The worst trial of battle is not always in the battle. At the second battle of Pozières, I had control of a carrying party to serve the line with ammunition and supplies, and ever between us and our objective was the enemy barrage, that hell-broth of bursting rending metal, half-veiled in earth and smoke. Men heavily laden ran that gauntlet as often as six times a day, men who worked to the last minim of their energy, until they fell exhausted and slept actually in the curtain of death. So, in a few days of heroic effort, our numbers were considerably lessened.

There is little time for mourning in or after battle; the time for long, sad thoughts come much later when memory counts over her hallowed recollections. What a gallery of lost heroes in the cost and casualties of such a fight at Pozières: men who went out before their time; the picked prey of fate and circumstance. Amongst the unforgettable ones, with whom to have campaigned for even a little time was a life’s privilege, were Major Eric Brind, who led the attack of the 23rd Battalion, Major Murdoch McKay and Captain Herbert Curnow of the 22nd Battalion, grand spirits with much of that fine chivalry, that exalted courage in their nature, which we are too apt to associate only with great worthies of their past. Major Brind with seen lying wounded in the battle zone, and in an obliterating burst of shell passed out of being and one of sight forever. Bracketed with them in fondest recollection are others like Captain Arthur Kennedy, who fell wounded near the German lines, was taken prisoner and died afterwards in Germany. In his case the Hun seemed to have acted decently, for they sent all particulars of his end to his wife, with a photograph of his grave.15

The distinction as between courage and unconsciousness of fear is a hackneyed topic. The man of high courage in its moral meaning is generally the man of vivid imagination and a full realisation of fear. The one suffers acutely and only his pride, his moral courage, carries him successfully through the strain. The other, much more rare, is the man who is unconscious of physical fear, and he is usually a man of dulled imagination. One takes risks for a definite end, drives himself to do the big thing, because it will be a gain to his side; the other takes risks which have no military value after all.

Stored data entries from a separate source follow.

Relaxed structures from a DFT study of C on N's site in GaAl7N8 (Cm)

They can include metastable forms and reference structures, such as a clean host or a free molecule. Learned potentials proposed many of the starting structures, and made any amorphous part.

A periodic cell (Al28CGa4N31, charge +5), relaxed in r2SCAN:
64
Lattice="-5.0094 -6.2314 -5.3961 5.0094 -6.2314 5.3961 -5.0098 -6.2314 5.3975" pbc="T T T"
Al -5.088 -7.961 -2.786
Al -2.478 -9.356 -1.799
N -4.371 -9.342 -1.833
Al -2.476 -3.109 -1.8
Al -7.499 -9.355 -1.738
N -4.494 -6.233 -1.733
C -3.38 -6.234 -1.25
Ga -10 -12.464 0.009
N -6.889 -12.463 0.021
N -6.943 -9.355 0.022
Ga -5.023 -9.372 -0.025
N -1.881 -9.34 -0.001
N -1.882 -3.124 -0.001
Al -7.5 -10.919 0.892
N -4.345 -10.923 0.888
Al -2.479 -10.945 0.863
N 0.628 -10.88 0.938
N 0.627 -1.585 0.938
N 0.62 -7.855 0.95
N -4.417 -7.761 0.953
N 0.62 -4.609 0.951
Al -2.624 -8.112 1.109
Al -2.624 -4.353 1.109
Al -4.888 -14.186 2.624
Al -4.887 -10.738 2.623
Al -0.077 -10.735 2.61
N -6.8 -14.105 2.654
N -1.932 -14.022 2.705
N -1.93 -10.904 2.704
N -6.798 -10.824 2.655
N -1.875 -7.794 2.727
Al 0.021 -7.769 2.734
N -1.875 -4.67 2.727
Al 0.02 -4.695 2.734
Al -5.013 -7.772 2.79
Al -6.55 -12.465 3.331
N -4.365 -15.617 3.629
N -4.596 -12.462 3.557
Al -2.487 -12.463 3.557
N 0.64 -9.354 3.563
N -4.363 -9.31 3.631
N -4.359 -6.233 3.585
Al -2.479 -6.232 3.626
N 0.606 -6.232 3.602
Al 2.501 -6.232 3.599
Al -2.489 -9.34 3.658
Al -4.987 -15.587 5.396
N -2.025 -12.464 5.413
Al -4.987 -9.34 5.397
N -1.934 -9.34 5.419
Ga -0.014 -9.324 5.37
Al 0.022 -6.232 5.395
N 3.096 -6.232 5.378
Ga -4.486 -12.463 5.486
Al -0.171 -12.463 5.688
N 0.593 -10.934 6.35
Al -2.492 -7.776 6.288
N 0.664 -7.773 6.285
Al 2.531 -7.75 6.259
Al -2.484 -14.1 6.368
Al -2.485 -10.828 6.368
N -1.881 -14.014 8.121
N -1.881 -10.912 8.121
Al -0.004 -10.926 8.186

A periodic cell (Al28CGa4N31, charge +4, atomic moments summing to 0.6 μB), relaxed in r2SCAN:
64
Lattice="-5.0094 -6.2314 -5.3961 5.0094 -6.2314 5.3961 -5.0098 -6.2314 5.3975" pbc="T T T"
Al -4.998 -7.797 -2.779
Al -2.625 -6.198 -2.065
N -4.324 -9.297 -1.872
N -4.469 -6.198 -1.908
Al -2.442 -9.309 -1.821
Al -2.443 -3.087 -1.821
Ga -4.969 -9.373 -0.1
Ga -9.974 -12.43 0.006
N -6.849 -12.43 0.015
Al -4.955 -12.428 -0.011
N -1.909 -12.43 -0.015
N -6.886 -9.277 0.008
N -1.852 -9.3 -0.023
N -1.855 -3.097 -0.023
C -3.428 -6.207 0.766
Al -7.461 -10.872 0.873
N -4.354 -10.866 0.902
Al -2.464 -10.879 0.874
N 0.672 -10.826 0.878
N 0.605 -7.798 0.911
N -4.237 -7.447 0.902
N 0.607 -4.597 0.913
N 0.671 -1.571 0.879
Al -2.349 -7.921 1.049
Al -2.356 -4.475 1.049
Al 0.012 -10.831 2.616
N -6.879 -13.979 2.701
Al -4.986 -14.005 2.672
N -1.872 -14.003 2.665
N -6.88 -10.879 2.702
Al -4.986 -10.853 2.671
N -1.872 -10.857 2.664
Al 0.064 -7.745 2.725
Al 0.064 -4.651 2.727
N -1.821 -7.779 2.773
Al -4.971 -7.717 2.765
N -1.821 -4.619 2.77
N -4.378 -12.429 3.493
Al -2.482 -12.43 3.467
N 0.684 -9.33 3.524
N -4.371 -15.553 3.557
Al -2.472 -15.516 3.605
N -4.374 -9.307 3.56
Al -2.475 -9.345 3.602
N -4.32 -6.2 3.585
Al -2.434 -6.198 3.627
N 0.658 -6.199 3.59
Al 2.551 -6.196 3.589
Al -0.222 -12.426 5.157
Ga 0.033 -9.244 5.291
Al -4.956 -15.566 5.352
Ga -4.524 -12.428 5.35
N -2.032 -12.429 5.354
Al -4.958 -9.294 5.356
N -1.879 -9.349 5.402
Al -2.476 -14.02 6.332
N 0.777 -11.192 6.3
Al -2.476 -10.838 6.332
Al -2.454 -7.756 6.271
N 0.656 -7.761 6.299
Al 2.546 -7.748 6.271
N -1.841 -13.983 8.081
N -1.838 -10.874 8.08
Al 0.041 -10.914 8.161

A periodic cell (Al56CGa8N63, charge +4, atomic moments summing to 0.4 μB), relaxed in r2SCAN:
128
Lattice="-10.0192 -6.2314 0.0014 10.0192 -6.2314 -0.0014 -0.0004 -6.2314 10.7936" pbc="T T T"
Al -0.001 -9.351 0.017
Ga 5.011 -9.358 0.024
N 3.059 -9.342 -0.001
N -6.921 -6.233 0.006
Al -5.013 -6.235 0.002
Ga -0.01 -6.22 0.023
N 3.11 -6.231 0.005
Al 5.014 -6.224 0.027
N 8.072 -6.233 0.008
N -1.896 -3.114 0.013
Al 0.001 -3.112 0.007
N 3.054 -3.124 0

Relaxed point defects in RbTe2Sc2Sb2Li3 (R3m)

Each is one defect in a periodic cell, named by the atoms that it adds and removes. Nearby atoms may have rearranged, and its site needn't be the most stable one. Unless it was free, the lattice is the bulk crystal's, which may come from another functional.

One interstitial Sb atom (Li21Rb7Sb15Sc14Te14, charge +2, atomic moments summing to 0.7 μB), loosely relaxed in r2SCAN+rVV10:
71
Lattice="-10.9435 3.791 0 -2.1887 11.3729 0 -2.1887 -1.2637 -15.2932" pbc="T T T"
Rb -8.831 2.482 -15.209
Rb -4.349 2.48 -15.198
Rb -13.067 2.594 -15.236
Rb -11.043 6.462 -15.212
Rb -13.063 10.176 -15.222
Rb -8.815 10.192 -15.235
Te -8.756 5.104 -12.76
Te -4.399 5.105 -12.759
Te -6.591 1.307 -12.701
Te -13.134 5.096 -12.706
Te -10.945 8.902 -12.689
Te -6.578 8.906 -12.745
Te -13.15 12.667 -12.687
Sc -4.381 0.049 -11.189
Sc -10.935 3.845 -11.193
Sc -6.568 3.852 -11.202
Sc -13.153 7.639 -11.19
Sc -8.746 7.616 -11.201
Sc -4.399 7.616 -11.202
Sc -10.957 11.419 -11.167
Sb -8.774 2.572 -9.503
Sb -4.386 2.581 -9.528
Sb -10.947 6.369 -9.541
Sb -6.563 6.361 -9.509
Sb -8.74 10.144 -9.506
Sb -13.148 10.155 -9.502
Sb -4.386 10.158 -9.538
Li -6.576 1.311 -8.797
Li -2.196 1.311 -8.789
Li -8.764 5.101 -8.78
Li -10.95 8.891 -8.797
Li -6.556 8.882 -8.758
Li -13.162 12.684 -8.765
Li -4.381 5.089 -8.737
Li -6.567 3.84 -7.785
Li -2.179 3.824 -7.784
Li -10.958 3.869 -7.79
Li -8.788 7.607 -7.804
Li -4.381 7.618 -7.843
Li -10.954 11.411 -7.798
Li -6.57 11.431 -7.801
Li -10.963 6.367 -6.75
Li -4.378 10.162 -6.768
Li -4.386 2.533 -6.738
Li -8.721 2.646 -6.724
Li -6.57 6.388 -6.685
Li -13.156 10.157 -6.673
Li -8.812 10.189 -6.739
Sb -2.193 1.285 -5.929
Sb -4.39 5.029 -5.895
Sb -8.781 5.152 -5.929
Sb -10.933 8.892 -5.933
Sb -6.623 8.94 -5.886
Sb -13.073 12.723 -5.887
Sb -8.788 12.675 -5.936
Sc -1.964 3.705 -4.331
Sc -6.775 3.779 -4.287

Relaxed structures: P-6m2 MoP(10-10) on Pca21 HfO2(100)

5 cells of MoP(10-10) on 2 of HfO2(100), with [1-21-6] along [011]; the film is strained by −0.2% and −1.4% in the plane and +0.5% along its normal. The learned potential PET-MAD placed the film on the substrate, for up to three pairs of terminations. DFT then relaxed up to 6 Å on each side of the interface, with the rest of the substrate held and the rest of the film rigid, and the same atoms of each slab alone.

The interface (28 Hf, 25 Mo, 56 O and 25 P atoms), relaxed in r2SCAN+rVV10:
134
Lattice="5.0147 5.0371 0 -5.0147 5.0371 0 0 0 44.8" pbc="T T F"
O 0.014 3.817 6.681
O 0.014 8.854 6.681
O -2.552 6.164 6.867
O 2.463 6.164 6.867
Hf 1.203 2.534 7.615
Hf 1.203 7.571 7.615
Hf -1.223 4.989 7.797
Hf 3.792 4.989 7.797
O -2.295 3.434 8.483
O 2.72 3.434 8.483
O 0.083 1.286 8.732
O 0.083 6.323 8.732
O 0.109 3.794 9.271
O 0.11 8.831 9.271
O -2.277 5.881 9.609
O 2.738 5.881 9.609
Hf -1.196 2.518 10.206
Hf -1.197 7.554 10.206
Hf -3.836 5.009 10.531
Hf 1.179 5.009 10.531
O -2.835 3.27 11.102
O 2.18 3.27 11.102
O -0.183 1.26 11.523
O -0.183 6.297 11.523
O -0.191 3.772 11.829
O -0.191 8.809 11.829
O -2.869 5.731 12.317
O 2.146 5.731 12.317
Hf 1.165 2.522 12.835
Hf 1.165 7.559 12.835
Hf -1.165 5.04 13.177
Hf 3.85 5.04 13.177
O -2.146 3.213 13.695
O 2.869 3.213 13.695
O 0.203 1.261 14.232
O 0.203 6.298 14.232
O 0.203 3.779 14.391
O 0.203 8.816 14.391
O -2.146 5.731 14.929
O 2.869 5.731 14.929
Hf -1.165 2.521 15.447
Hf -1.165 7.559 15.447
Hf -3.849 5.04 15.788
Hf 1.165 5.04 15.788
O -2.869 3.213 16.306
O 2.146 3.213 16.306
O -0.203 1.261 16.843
O -0.203 6.298 16.843
O -0.203 3.779 17.003
O -0.203 8.816 17.003
O -2.869 5.731 17.54
O 2.146 5.731 17.54
Hf 1.165 2.522 18.058
Hf 1.165 7.559 18.058
Hf -1.165 5.04 18.399
Hf 3.85 5.04 18.399
O -2.146 3.213 18.918
O 2.869 3.213 18.918
O 0.205 1.254 19.433
O 0.2 6.296 19.423
O 0.201 3.783 19.662
O 0.181 8.816 19.656
O 2.874 5.752 20.149
O -2.158 5.742 20.176
Hf -1.19 2.521 20.69
Hf -1.14 7.54 20.693
Hf -3.855 5.004 21.028
Hf 1.188 5.07 21.014
O -2.895 3.208 21.489
O 2.224 3.264 21.58
O -0.159 1.281 22.019
O -0.124 6.327 21.992
O -0.123 3.829 22.315
O -0.181 8.857 22.447
O 2.204 5.712 22.811
O -2.86 5.813 22.788
Hf 1.176 2.481 23.176
Hf 1.212 7.511 23.425
Hf -1.205 5.06 23.601
Hf 3.793 5.007 23.792
O -2.164 3.363 23.984
O 2.729 3.227 24.355
O -0.176 1.629 24.526
O -0.202 6.595 24.571
P 0.725 9.002 25.842
P 2.745 2.874 26.038
P 1.961 5.812 25.982
P -1.196 4.787 26.133
P -0.162 1.801 26.179
Mo -0.179 6.884 26.915
Mo -2.212 2.805 27.08
Mo 0.822 3.851 27.092
Mo 3.841 4.821 27.114
Mo -3.176 5.842 27.072
P -0.681 3.325 28.927
P 2.314 4.337 28.942
P -4.685 5.343 28.933
P -1.67 6.375 28.864
P 1.302 7.365 28.854
Mo -2.687 4.337 29.847
Mo 0.312 5.366 29.84
Mo 3.319 6.366 29.848
Mo -0.679 8.358 29.848
Mo 1.329 2.318 29.857
P -0.183 1.822 31.709
P -1.186 4.844 31.709
P 1.823 5.851 31.709
P -2.189 7.866 31.709
P 0.82 8.874 31.709
Mo -2.188 2.829 32.652
Mo 0.82 3.837 32.652
Mo 3.829 4.844 32.652
Mo -3.191 5.852 32.652
Mo -0.183 6.859 32.652
P -0.682 3.333 34.518
P 2.327 4.341 34.518
P -4.694 5.348 34.518
P -1.685 6.356 34.518
P 1.324 7.363 34.518
Mo 1.323 2.325 35.455
Mo -2.689 4.34 35.455
Mo 0.32 5.347 35.455
Mo 3.329 6.354 35.455
Mo -0.683 8.369 35.455
P -0.182 1.822 37.356
P -1.185 4.844 37.356
P 1.824 5.851 37.356
P -2.188 7.866 37.356
P 0.821 8.874 37.356
Mo -2.189 2.83 38.083
Mo 0.82 3.837 38.083
Mo 3.829 4.845 38.083
Mo -3.192 5.852 38.083
Mo -0.183 6.859 38.083

The strained slab of P-6m2 MoP(10-10) alone (25 Mo and 25 P atoms), relaxed in r2SCAN+rVV10:
50
Lattice="5.0147 5.0371 0 -5.0147 5.0371 0 0 0 25.6" pbc="T T F"
P -0.151 1.892 6.762
P 2.858 2.9 6.762
P -1.154 4.914 6.762
P 1.855 5.922 6.762
P 0.852 8.944 6.762
Mo -2.156 2.899 7.801
Mo 0.852 3.907 7.801
Mo 3.861 4.914 7.801
Mo -3.159 5.922 7.801
Mo -0.151 6.929 7.801
P 0.351 0.381 9.615
P -0.652 3.403 9.615
P 2.357 4.41 9.615
P -1.655 6.425 9.615
P 1.354 7.433 9.615
Mo 1.354 2.396 10.56
Mo -2.658 4.41 10.56
Mo 0.351 5.418 10.56
Mo 3.36 6.425 10.56
Mo -0.652 8.44 10.56
P -0.151 1.892 12.418
P 2.858 2.9 12.418
P -1.154 4.914 12.418
P 1.855 5.922 12.418
P 0.852 8.944 12.418
Mo -2.156 2.9 13.361
Mo 0.853 3.907 13.361
Mo 3.861 4.915 13.361
Mo -3.159 5.922 13.361
Mo -0.15 6.929 13.361
P 0.353 0.382 15.228
P -0.65 3.404 15.228
P 2.359 4.411 15.228
P -1.652 6.426 15.228
P 1.356 7.433 15.228
Mo 1.356 2.395 16.164
Mo -2.656 4.41 16.164
Mo 0.353 5.417 16.164
Mo 3.361 6.425 16.164
Mo -0.65 8.44 16.164
P -0.15 1.892 18.065
P 2.859 2.9 18.065
P -1.153 4.914 18.065
P 1.856 5.922 18.065
P 0.853 8.944 18.065
Mo -2.156 2.9 18.793
Mo 0.852 3.908 18.793
Mo 3.861 4.915 18.793
Mo -3.159 5.922 18.793
Mo -0.15 6.93 18.793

Another of the queer contradictions of battle strain is that men who had survived all the earlier terrors of assault and bombardment, reached the state of hanging on doggedly day after day, go to pieces as soon as relief is promised them. It may be because of the ever changing exigencies of battle, or for some purpose which personally I am unable to appreciate, but relief seldom came when it was first promised, postponement became known in trench language as ‘the relieving stunt.’ With the prospect of early relief men become intensely careful; their disappointment over delay finds angry and impatient expression. When relief comes, however tired men may be, there is an immediate rush for safety, with sometimes bitterly ironical happenings before the succour and rest of the far back billets are reached. The whole ‘ordeal of battle’ is a text of strange sermons that have rarely been preached, a phrase of profound and mysterious meaning.